What Wealthy Families Have Known for Ages

When Baldwin studied historical crises—from 60 AD Judea to the French Revolution to Weimar Germany—he discovered something remarkable: wealthy families always own the same things.

The pattern holds across millennia:

  • Gold and silver

  • Land and toll roads

  • Infrastructure that controls movement

  • Choke points in the economy

Today’s equivalents are companies like Prologis (last-mile delivery infrastructure), pipelines, digital infrastructure, and electricity generation. These are exactly what sovereign wealth funds prioritize—not currencies, but hard claims on physical assets.

The investment principle is elegant: If it moves, invest in it. Money flowing through payment systems, goods moving through supply chains, data moving through networks—these represent the modern toll roads that generate perpetual cash flow regardless of currency debasement.

Practical Signals for Everyday Investors

Baldwin offers several actionable insights for retail investors navigating this treacherous landscape:

Watch insider behavior. CFO purchases have outperformed the market since 1968. When multiple executives buy their own stock simultaneously (cluster buying), especially at companies with economic choke points, pay attention. Insiders collectively called the bottom of every major downturn since 2008.

Track the insider buying-to-selling ratio.
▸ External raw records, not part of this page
Relaxed structures: CuAlSe2

In CuAlSe2, one Cu atom in 8 was replaced by Ni, Zn or Pb. All runs used one cell of 32 atoms, in which the atoms and the lattice relaxed.

Ni substituting for Cu in CuAlSe2 (P-4m2), 1 in 8, spin-polarized, relaxed in r2SCAN+D3(BJ):
{"group": "I-42m", "cell": {"a": 10.875, "c": 11.344}, "sites": [["Al", "8f", 0, 0.2454, 0], ["Al", "8g", 0, 0.2512, 0.5], ["Cu", "2b", 0, 0, 0.5], ["Cu", "4c", 0, 0.5, 0], ["Cu", "8i", 0.2471, 0.2471, 0.9961], ["Ni", "2a", 0, 0, 0], ["Se", "8i", 0.122, 0.122, 0.8624], ["Se", "8i", 0.1255, 0.1255, 0.3663], ["Se", "16j", 0.1249, 0.3731, 0.1328]]}

Ni substituting for Cu in CuAlSe2 (P-4m2), 1 in 8, spin-polarized, relaxed in rVV10:
{"group": "I-42m", "cell": {"a": 11.04, "c": 11.416}, "sites": [["Al", "8f", 0, 0.2439, 0], ["Al", "8g", 0, 0.2516, 0.5], ["Cu", "2b", 0, 0, 0.5], ["Cu", "4c", 0, 0.5, 0], ["Cu", "8i", 0.2464, 0.2464, 0.9955], ["Ni", "2a", 0, 0, 0], ["Se", "8i", 0.1216, 0.1216, 0.8587], ["Se", "8i", 0.1256, 0.1256, 0.3637], ["Se", "16j", 0.1246, 0.3727, 0.1354]]}

Ni substituting for Cu in CuAlSe2 (P-4m2), 1 in 8, spin-polarized, relaxed in r2SCAN+rVV10:
{"group": "I-42m", "cell": {"a": 10.891, "c": 11.42}, "sites": [["Al", "8f", 0, 0.2452, 0], ["Al", "8g", 0, 0.2512, 0.5], ["Cu", "2b", 0, 0, 0.5], ["Cu", "4c", 0, 0.5, 0], ["Cu", "8i", 0.2472, 0.2472, 0.9961], ["Ni", "2a", 0, 0, 0], ["Se", "8i", 0.122, 0.122, 0.8631], ["Se", "8i", 0.1254, 0.1254, 0.3669], ["Se", "16j", 0.1248, 0.3731, 0.1321]]}

Zn substituting for Cu in CuAlSe2 (P-4m2), 1 in 8, spin-polarized, relaxed in r2SCAN+D3(BJ):
{"group": "I-42m", "cell": {"a": 11.14, "c": 11.047}, "sites": [["Al", "8f", 0, 0.2623, 0], ["Al", "8g", 0, 0.2472, 0.5], ["Cu", "2b", 0, 0, 0.5], ["Cu", "4c", 0, 0.5, 0], ["Cu", "8i", 0.2495, 0.2495, 0.5052], ["Se", "8i", 0.1257, 0.1257, 0.3658], ["Se", "8i", 0.1259, 0.1259, 0.8708], ["Se", "16j", 0.1203, 0.372, 0.6365], ["Zn", "2a", 0, 0, 0]]}

Zn substituting for Cu in CuAlSe2 (P-4m2), 1 in 8, spin-polarized, relaxed in rVV10:
{"group": "I-42m", "cell": {"a": 11.319, "c": 11.126}, "sites": [["Al", "8f", 0, 0.2631, 0], ["Al", "8g", 0, 0.2468, 0.5], ["Cu", "2b", 0, 0, 0.5], ["Cu", "4c", 0, 0.5, 0], ["Cu", "8i", 0.2499, 0.2499, 0.0055], ["Se", "8i", 0.1257, 0.1257, 0.8677], ["Se", "8i", 0.1259, 0.1259, 0.3631], ["Se", "16j", 0.1197, 0.3715, 0.6395], ["Zn", "2a", 0, 0, 0]]}

Zn substituting for Cu in CuAlSe2 (P-4m2), 1 in 8, spin-polarized, relaxed in r2SCAN+rVV10:
{"group": "I-42m", "cell": {"a": 11.158, "c": 11.104}, "sites": [["Al", "8f", 0, 0.2623, 0], ["Al", "8g", 0, 0.2472, 0.5], ["Cu", "2b", 0, 0, 0.5], ["Cu", "4c", 0, 0.5, 0], ["Cu", "8i", 0.2495, 0.2495, 0.5052], ["Se", "8i", 0.1258, 0.1258, 0.3663], ["Se", "8i", 0.1259, 0.1259, 0.8712], ["Se", "16j", 0.1203, 0.3721, 0.6361], ["Zn", "2a", 0, 0, 0]]}

Pb substituting for Cu in CuAlSe2 (P-4m2), 1 in 8, relaxed in r2SCAN+D3(BJ):
32
Lattice="7.5298 0 5.8023 -0.2551 7.8163 6.1886 -0.2551 -7.8163 6.1886" pbc="T T T"
Se 5.454 -0.002 4.265
Se 1.705 -0.002 4.61
Cu -0.206 -3.522 5.833
Cu -0.206 3.519 5.833
Al 1.728 -1.927 6.054
Al 1.728 1.924 6.054
Cu 4.456 -0.002 6.567
Se -0.112 -5.515 7.391
Se -0.112 5.511 7.391
Se 3.663 -2.066 7.46
Se 3.663 2.062 7.46
Se -0.199 -1.922 7.662
Se -0.199 1.918 7.662
Pb 6.686 -0.002 8.305
Se 5.253 -3.848 10.442
Se 5.253 3.844 10.442
Se 1.45 -3.957 10.607
Se 1.45 3.953 10.607
Se 1.297 -0.002 10.652
Se 5.04 -0.002 10.776
Al 5.402 -5.862 11.871
Cu 7.27 -0.002 11.942
Al 5.402 5.858 11.871
Al 1.45 -1.962 12.042
Al 1.45 1.958 12.042
Cu 3.447 -3.904 12.069
Cu 3.447 3.9 12.069
Al 5.285 -1.996 12.156
Al 5.285 1.992 12.156
Cu 3.072 -0.002 12.33
Se 3.373 -2.009 13.66
Se 3.373 2.005 13.66

Pb substituting for Cu in CuAlSe2 (P-4m2), 1 in 8, relaxed in rVV10:
32
Lattice="7.7441 0 5.7312 -0.2098 7.9688 6.0444 -0.2098 -7.9688 6.0444" pbc="T T T"
Se 1.851 -0.002 4.447
Cu -0.14 -3.474 5.602
Cu -0.14 3.47 5.602
Al 1.817 -1.952 5.94
Al 1.817 1.948 5.94
Cu -0.118 -0.002 6.046
Cu 4.637 -0.002 6.477
Se -0.102 -5.555 7.219
Se -0.102 5.551 7.219
Se 3.697 -5.898 7.412
Se 3.737 -2.064 7.407
Se 3.737 2.06 7.407
Se 3.697 5.894 7.412
Se -0.206 -1.965 7.575
Se -0.206 1.961 7.575
Pb 6.985 -0.002 8.211
Se 5.495 -3.903 10.156
Se 5.495 3.899 10.156
Se 1.64 -4.035 10.304
Se 1.415 -0.002 10.344
Se 1.64 4.031 10.304
Se 5.214 -0.002 10.61
Al 5.63 -5.98 11.584
Al 5.63 5.976 11.584
Cu 3.7 -4.05 11.844
Al 1.567 -2.013 11.754
Al 1.567 2.009 11.754
Cu 3.7 4.046 11.844
Al 5.473 -2.043 11.975
Al 5.473 2.039 11.975
Cu 3.119 -0.002 12.162
Se 5.214 -0.002 16.185

Pb substituting for Cu in CuAlSe2 (P-4m2), 1 in 8, relaxed in r2SCAN+rVV10:
32
Lattice="7.5162 0 5.8245 -0.277 7.8218 6.2414 -0.277 -7.8218 6.2414" pbc="T T T"
Se 5.428 -0.002 4.298
Se 1.682 -0.002 4.656
Cu -0.229 -3.529 5.89
Cu -0.229 3.525 5.89
Al 1.707 -1.93 6.103
Al 1.707 1.926 6.103
Cu 4.436 -0.002 6.604
Se -0.129 -5.527 7.452
Se 3.65 -2.071 7.505
Se 3.65 2.067 7.505
Se -0.129 5.523 7.452
Se -0.219 -1.922 7.714
Se -0.219 1.919 7.714
Pb 6.66 -0.002 8.35
Se 5.211 -3.854 10.522
Se 5.211 3.85 10.522
Se 1.402 -3.958 10.706
Se 1.251 -0.002 10.744
Se 1.402 3.954 10.706
Se 5.005 -0.002 10.836
Al 5.364 -5.867 11.957
Cu 7.233 -0.002 12.011
Al 5.364 5.863 11.957
Al 1.406 -1.96 12.141
Al 1.406 1.956 12.141
Cu 3.41 -3.907 12.158
Al 5.247 -1.993 12.228
Al 5.247 1.989 12.228
Cu 3.41 3.903 12.158
Cu 3.048 -0.002 12.404
Se 3.342 -2.006 13.747
Se 3.342 2.002 13.747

When this spikes alongside accommodative policy changes (even if they’re not called “QE”), markets typically recover.

Follow momentum, not hope. Use the 20-day moving average. If a stock trades above it, and the average is ascending, consider buying. If it drops below, step aside. Buy dips at the 100-day moving average when momentum is positive.
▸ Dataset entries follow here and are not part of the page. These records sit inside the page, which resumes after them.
Relaxed structures: Fm-3m NaCl(100) on I-42d CuGaS2(110)

8 cells of NaCl(100) on 3 of CuGaS2(110), with [01-1] along [1-10]; the film is strained by −0.1% and −4.4% in the plane and +1.1% along its normal. The learned potential PET-MAD placed the film on the substrate, for up to three pairs of terminations. DFT then relaxed up to 6 Å on each side of the interface, with the rest of the substrate held and the rest of the film rigid, and the same atoms of each slab alone.

The interface (56 Cl, 36 Cu, 36 Ga, 56 Na and 72 S atoms), relaxed in r2SCAN+rVV10:
256
Lattice="4.3727 6.0972 0 -14.9392 6.0972 0 0 0 56" pbc="T T F"
S -3.189 2.336 7.587
S -11.691 8.434 7.587
S -5.254 8.434 7.587
S -7.486 5.406 7.912
S -1.048 5.406 7.912
S -9.55 11.504 7.912
Cu -7.807 3.237 8.441
Cu -1.369 3.237 8.441
Ga -12.011 6.47 8.432
Ga -5.573 6.471 8.432
Ga 0.864 6.471 8.432
Cu -9.871 9.334 8.441
Cu -4.084 2.87 9.609
Cu -12.586 8.968 9.609
Cu -6.149 8.968 9.609
S 0.088 2.283 9.82
S -10.68 5.25 9.787
S -4.242 5.25 9.787
S 2.195 5.25 9.787
Ga -8.563 6.092 9.784
Ga -2.126 6.092 9.784
Ga 4.312 6.092 9.784
S -8.414 8.38 9.82
S -1.976 8.38 9.82
Cu -11.732 6.092 11.649
Cu -5.294 6.093 11.649
Cu 1.143 6.093 11.649
S -3.174 2.287 11.653
Ga -7.451 3.061 11.663
Ga -1.013 3.061 11.663
S -7.455 5.346 11.671
S -1.018 5.346 11.671
S -11.676 8.384 11.653
S -5.239 8.384 11.653
Ga -9.515 9.158 11.663
S -9.52 11.443 11.671
Cu 0 0 13.54
S 0.029 2.285 13.541
Ga -4.251 3.049 13.54
Ga 2.186 3.049 13.54
S -10.657 5.336 13.538
S -4.219 5.337 13.538
S 2.218 5.337 13.538
Cu -8.502 6.097 13.54
Cu -2.065 6.097 13.54
S -8.472 8.382 13.541
S -2.035 8.382 13.541
Ga -6.316 9.146 13.54
S -3.187 2.288 15.417
Cu -7.47 3.049 15.415
Cu -1.032 3.049 15.415
S -7.44 5.334 15.414
S -1.003 5.334 15.414
Ga -11.721 6.097 15.415
Ga -5.283 6.097 15.415
Ga 1.154 6.097 15.415
S -11.689 8.385 15.417
S -5.252 8.385 15.417
Cu -9.534 9.146 15.415
S -9.505 11.431 15.414
Ga 0 0 17.291
S 0.031 2.288 17.289
Cu -4.251 3.049 17.291
Cu 2.186 3.049 17.291
S -10.659 5.334 17.293
S -4.221 5.334 17.293
S 2.216 5.334 17.293
Ga -8.502 6.097 17.291
Ga -2.065 6.097 17.291
S -8.47 8.385 17.289
S -2.033 8.385 17.289
Cu -6.316 9.146 17.291
S -3.189 2.285 19.165
Ga -7.47 3.049 19.167
Ga -1.032 3.049 19.167
S -7.438 5.337 19.169
S -1.001 5.337 19.169
Cu -11.721 6.097 19.167
Cu -5.283 6.097 19.167
Cu 1.154 6.097 19.167
S -11.691 8.382 19.165
S -5.254 8.382 19.165
Ga -9.534 9.146 19.167
S -9.503 11.434 19.169
Cu 0 0 21.043
S 0.029 2.285 21.044
Ga -4.251 3.049 21.043
Ga 2.186 3.049 21.043
S -10.657 5.336 21.041
S -4.219 5.337 21.041
S 2.218 5.337 21.041
Cu -8.502 6.097 21.043
Cu -2.065 6.097 21.043
S -8.472 8.382 21.044
S -2.035 8.382 21.044
Ga -6.316 9.146 21.043
S -3.187 2.288 22.92
Cu -7.47 3.049 22.919
Cu -1.032 3.049 22.919
S -7.44 5.334 22.917
S -1.003 5.334 22.917
Ga -11.721 6.097 22.919
Ga -5.283 6.097 22.919
Ga 1.154 6.097 22.919
S -11.689 8.385 22.92
S -5.252 8.385 22.92
Cu -9.534 9.146 22.919
S -9.505 11.431 22.917
Ga 0 0.016 24.783
S 0.015 2.305 24.797
Cu -4.261 3.035 24.816
Cu 2.164 3.07 24.78
S -10.644 5.315 24.784
S -4.208 5.333 24.803
S 2.214 5.352 24.803
Ga -8.5 6.108 24.785
Ga -2.045 6.093 24.794
S -8.476 8.389 24.781
S -2.052 8.383 24.797
Cu -6.313 9.123 24.823
S -7.395 5.311 26.638
S -11.715 8.37 26.64
Ga -9.584 9.161 26.643
S -9.457 11.44 26.62
S -3.168 2.249 26.682
Ga -1.006 3.055 26.719
S -0.93 5.348 26.658
Cu -11.665 6.094 26.672
S -5.31 8.31 26.726
Ga -3.189 9.124 26.658
Cu -5.177 5.977 26.802
Cu 1.274 6.039 26.791
Ga -4.542 3.428 28.009
Cu -8.836 6.2 28.06
Cu 4.04 6.205 28.069
Cu -2.369 6.294 28.052
Ga 2.126 3.168 28.427
Ga -6.497 9.326 28.413
S -8.556 8.378 28.508
S 0.026 2.267 28.581
S -10.789 5.405 28.63
S -2.086 8.466 28.555
S 2.154 5.346 28.756
S -4.235 5.425 28.802
Cl -11.82 8.379 30.488
Cl -5.976 8.776 30.731
Na -11.079 5.578 31.336
Na -8.95 8.606 31.279
Na -7.72 3.249 31.372
Na -5.583 6.144 31.386
Na 0.541 1.754 31.473
Na 2.802 4.931 31.476
Cl -8.348 5.934 31.488
Cl -9.388 11.268 31.491
Na -2.486 4.077 31.609
Na -0.302 7.019 31.648
Cl -2.07 1.44 31.662
Cl -5.116 3.56 31.703
Cl 0.165 4.401 31.697
Cl -2.959 6.717 31.712
Cl -11.063 5.56 34.192
Cl -8.888 8.599 34.179
Cl 0.738 1.725 34.326
Cl -7.926 3.283 34.319
Cl 2.899 4.753 34.325
Na -8.356 5.926 34.266
Cl -5.709 6.351 34.316
Na -9.386 11.271 34.273
Na -2.002 1.372 34.369
Na -5.194 3.644 34.392
Cl -2.506 4.035 34.439
Na 0.174 4.41 34.386
Na -2.997 6.702 34.394
Cl -0.308 7.072 34.45
Na -6.194 8.979 34.415
Na -11.562 8.221 34.461
Cl -2 1.361 37.165
Na 0.687 1.742 37.165
Na -7.876 3.266 37.165
Cl -5.188 3.647 37.165
Na -2.501 4.028 37.165
Cl 0.186 4.409 37.165
Na 2.873 4.791 37.165
Na -11.064 5.553 37.165
Cl -8.377 5.934 37.165
Na -5.689 6.315 37.165
Cl -3.002 6.696 37.165
Na -0.315 7.077 37.165
Cl -11.565 8.22 37.165
Na -8.878 8.601 37.165
Cl -6.19 8.982 37.165
Cl -9.378 11.269 37.165
Na -2 1.361 39.969
Cl 0.687 1.742 39.969
Cl -7.876 3.266 39.969
Na -5.188 3.647 39.969
Cl -2.501 4.028 39.969
Na 0.186 4.409 39.969
Cl 2.873 4.791 39.969
Cl -11.064 5.553 39.969
Na -8.377 5.934 39.969
Cl -5.689 6.315 39.969
Na -3.002 6.696 39.969
Cl -0.315 7.077 39.969
Na -11.565 8.22 39.969
Cl -8.878 8.601 39.969
Na -6.19 8.982 39.969
Na -9.378 11.269 39.969
Cl -2 1.361 42.774
Na 0.687 1.742 42.774
Na -7.876 3.266 42.774
Cl -5.188 3.647 42.774
Na -2.501 4.028 42.774
Cl 0.186 4.409 42.774
Na 2.873 4.791 42.774
Na -11.064 5.553 42.774
Cl -8.377 5.934 42.774
Na -5.689 6.315 42.774
Cl -3.002 6.696 42.774
Na -0.315 7.077 42.774
Cl -11.565 8.22 42.774
Na -8.878 8.601 42.774
Cl -6.19 8.982 42.774
Cl -9.378 11.269 42.774
Na -1.989 1.368 45.596
Cl 0.692 1.745 45.565
Cl -7.87 3.269 45.565
Na -5.177 3.655 45.596
Cl -2.496 4.031 45.565
Na 0.197 4.417 45.596
Cl 2.879 4.794 45.565
Cl -11.059 5.556 45.565
Na -8.365 5.941 45.596
Cl -5.684 6.318 45.565
Na -2.991 6.703 45.596
Cl -0.309 7.08 45.565
Na -11.554 8.227 45.596
Cl -8.872 8.604 45.565
Na -6.179 8.99 45.596
Na -9.367 11.276 45.596
Na 0.691 1.745 48.324
Na -7.872 3.27 48.324
Na -2.497 4.032 48.324
Na 2.877 4.794 48.324
Na -11.06 5.556 48.324
Na -5.685 6.318 48.324
Na -0.311 7.081 48.324
Na -8.874 8.605 48.324
Cl -1.996 1.363 48.439
Cl -5.184 3.649 48.439
Cl 0.19 4.412 48.439
Cl -8.373 5.936 48.439
Cl -2.998 6.698 48.439
Cl -11.561 8.222 48.439
Cl -6.186 8.985 48.439
Cl -9.375 11.271 48.439

The strained slab of Fm-3m NaCl(100) alone (56 Cl and 56 Na atoms), relaxed in r2SCAN+rVV10:
112
Lattice="4.3727 6.0972 0 -14.9392 6.0972 0 0 0 30.24" pbc="T T F"
Cl -1.996 1.363 6.655
Cl -5.185 3.65 6.66
Cl 0.192 4.411 6.656
Cl -8.371 5.936 6.658
Cl -2.998 6.697 6.655
Cl -11.56 8.222 6.655
Cl -6.185 8.986 6.656
Cl -9.375 11.271 6.657
Na 0.692 1.746 6.774
Na -7.871 3.27 6.772
Na -2.497 4.03 6.772
Na 2.877 4.793 6.773
Na -11.059 5.556 6.77
Na -5.687 6.318 6.772
Na -0.311 7.081 6.771
Na -8.873 8.603 6.773
Na -1.997 1.361 9.481
Cl 0.69 1.742 9.522
Cl -7.874 3.266 9.524
Na -5.186 3.65 9.488
Cl -2.498 4.027 9.521
Na 0.19 4.41 9.487
Cl 2.876 4.791 9.523
Cl -11.062 5.553 9.522
Na -8.373 5.934 9.487
Cl -5.687 6.316 9.523
Na -3 6.695 9.483
Cl -0.314 7.076 9.521
Na -11.562 8.222 9.483
Cl -8.875 8.601 9.523
Na -6.188 8.984 9.485
Na -9.376 11.27 9.484
Cl -2 1.359 12.311
Na 0.687 1.74 12.311
Na -7.876 3.264 12.311
Cl -5.188 3.645 12.311
Na -2.501 4.027 12.311
Cl 0.186 4.407 12.311
Na 2.873 4.789 12.311
Na -11.064 5.551 12.311
Cl -8.377 5.932 12.311
Na -5.689 6.313 12.311
Cl -3.002 6.694 12.311
Na -0.315 7.075 12.311
Cl -11.565 8.218 12.311
Na -8.878 8.599 12.311
Cl -6.19 8.981 12.311
Cl -9.378 11.267 12.311
Na -2 1.359 15.116
Cl 0.687 1.74 15.116
Cl -7.876 3.264 15.116
Na -5.188 3.645 15.116
Cl -2.501 4.027 15.116
Na 0.186 4.407 15.116
Cl 2.873 4.789 15.116
Cl -11.064 5.551 15.116
Na -8.377 5.932 15.116
Cl -5.689 6.313 15.116
Na -3.002 6.694 15.116
Cl -0.315 7.075 15.116
Na -11.565 8.218 15.116
Cl -8.878 8.599 15.116
Na -6.19 8.981 15.116
Na -9.378 11.267 15.116
Cl -2 1.359 17.921
Na 0.687 1.74 17.921
Na -7.876 3.264 17.921
Cl -5.188 3.645 17.921
Na -2.501 4.027 17.921
Cl 0.186 4.407 17.921
Na 2.873 4.789 17.921
Na -11.064 5.551 17.921
Cl -8.377 5.932 17.921
Na -5.689 6.313 17.921
Cl -3.002 6.694 17.921
Na -0.315 7.075 17.921
Cl -11.565 8.218 17.921
Na -8.878 8.599 17.921
Cl -6.19 8.981 17.921
Cl -9.378 11.267 17.921
Na -1.989 1.366 20.742
Cl 0.693 1.743 20.712
Cl -7.87 3.267 20.712
Na -5.177 3.653 20.742
Cl -2.496 4.03 20.712
Na 0.197 4.415 20.742
Cl 2.879 4.792 20.712
Cl -11.058 5.554 20.712
Na -8.366 5.939 20.742
Cl -5.684 6.316 20.712
Na -2.991 6.701 20.742
Cl -0.309 7.078 20.712
Na -11.554 8.226 20.742
Cl -8.872 8.602 20.712
Na -6.179 8.988 20.742
Na -9.367 11.274 20.742
Na 0.691 1.744 23.471
Na -7.872 3.268 23.471
Na -2.497 4.03 23.471
Na 2.877 4.792 23.471
Na -11.06 5.554 23.471
Na -5.685 6.316 23.471
Na -0.311 7.079 23.471
Na -8.874 8.603 23.471
Cl -1.996 1.361 23.585
Cl -5.184 3.647 23.585
Cl 0.19 4.41 23.585
Cl -8.373 5.934 23.585
Cl -2.998 6.696 23.585
Cl -11.561 8.22 23.585
Cl -6.186 8.983 23.585
Cl -9.375 11.269 23.585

Listen for policy clues. When the Fed announces new lending programs—whatever they call them—it’s money printing by another name. Combined with heavy insider buying, this signals an opportunity.

Preciousssss Metals

Silver represents a particularly compelling case. It’s both a monetary metal and a critical industrial input for AI, EVs, missiles, and advanced electronics. China is hoarding strategic commodities while export controls tighten global supply. Meanwhile, the paper markets show signs of stress—there may not be enough physical silver to meet delivery obligations on major contract expirations.

Baldwin holds both physical metals and ETFs such as PHYS (Sprott Physical Gold Trust) and SLVR, which represent direct claims to vaulted metal. But he emphasizes patience: “This can go on a lot longer. This could go on another 15, 20 years.”

Hitting the Wall

Multiple forces converge toward a reckoning in 2026-27:

  • Record Treasury rollovers at elevated rates

  • Accelerating entitlement obligations

  • Waning foreign appetite for US debt (China isn’t buying, Japan has its own problems)

  • Shadow banking requires constant collateral expansion

  • Passive investing now represents over 50% of market flows (up from 5% in 1997).

Two catastrophic scenarios loom: foreign capital fleeing US markets, or short-term Treasury rates spiking as confidence erodes. Either could trigger the cascading liquidations that leverage creates.

The solution won’t be pretty. It likely involves the Fed’s balance sheet exploding past $10 trillion, new forms of monetization, and continued extraction from those furthest from the money printer.

What You Can Control

Baldwin’s advice echoes through the conversation: focus on what you can control.

Control your health. Control your wealth through strategic positioning in real assets and companies with genuine competitive moats. Control yourself by avoiding the panic that causes retail investors to sell at bottoms.

The system is complex by design, opaque by necessity, and rigged by structure. But understanding its mechanics—liquidity waves, insider signals, and the primacy of real assets—provides a framework for navigating the storm ahead.

As we face an increasingly bifurcated world, with the US taking the Western hemisphere and China the Eastern (echoing the Spain-Portugal division of the 1500s), the old rules dissolve. The question isn’t whether change comes, but whether you’ll be positioned to survive it.

The wealthy families of Rome, the merchants of the Renaissance, and the sovereigns of today all learned the same lesson: own what moves, own what’s scarce, and own what’s real.

Everything else is just paper promises in a world running out of credibility.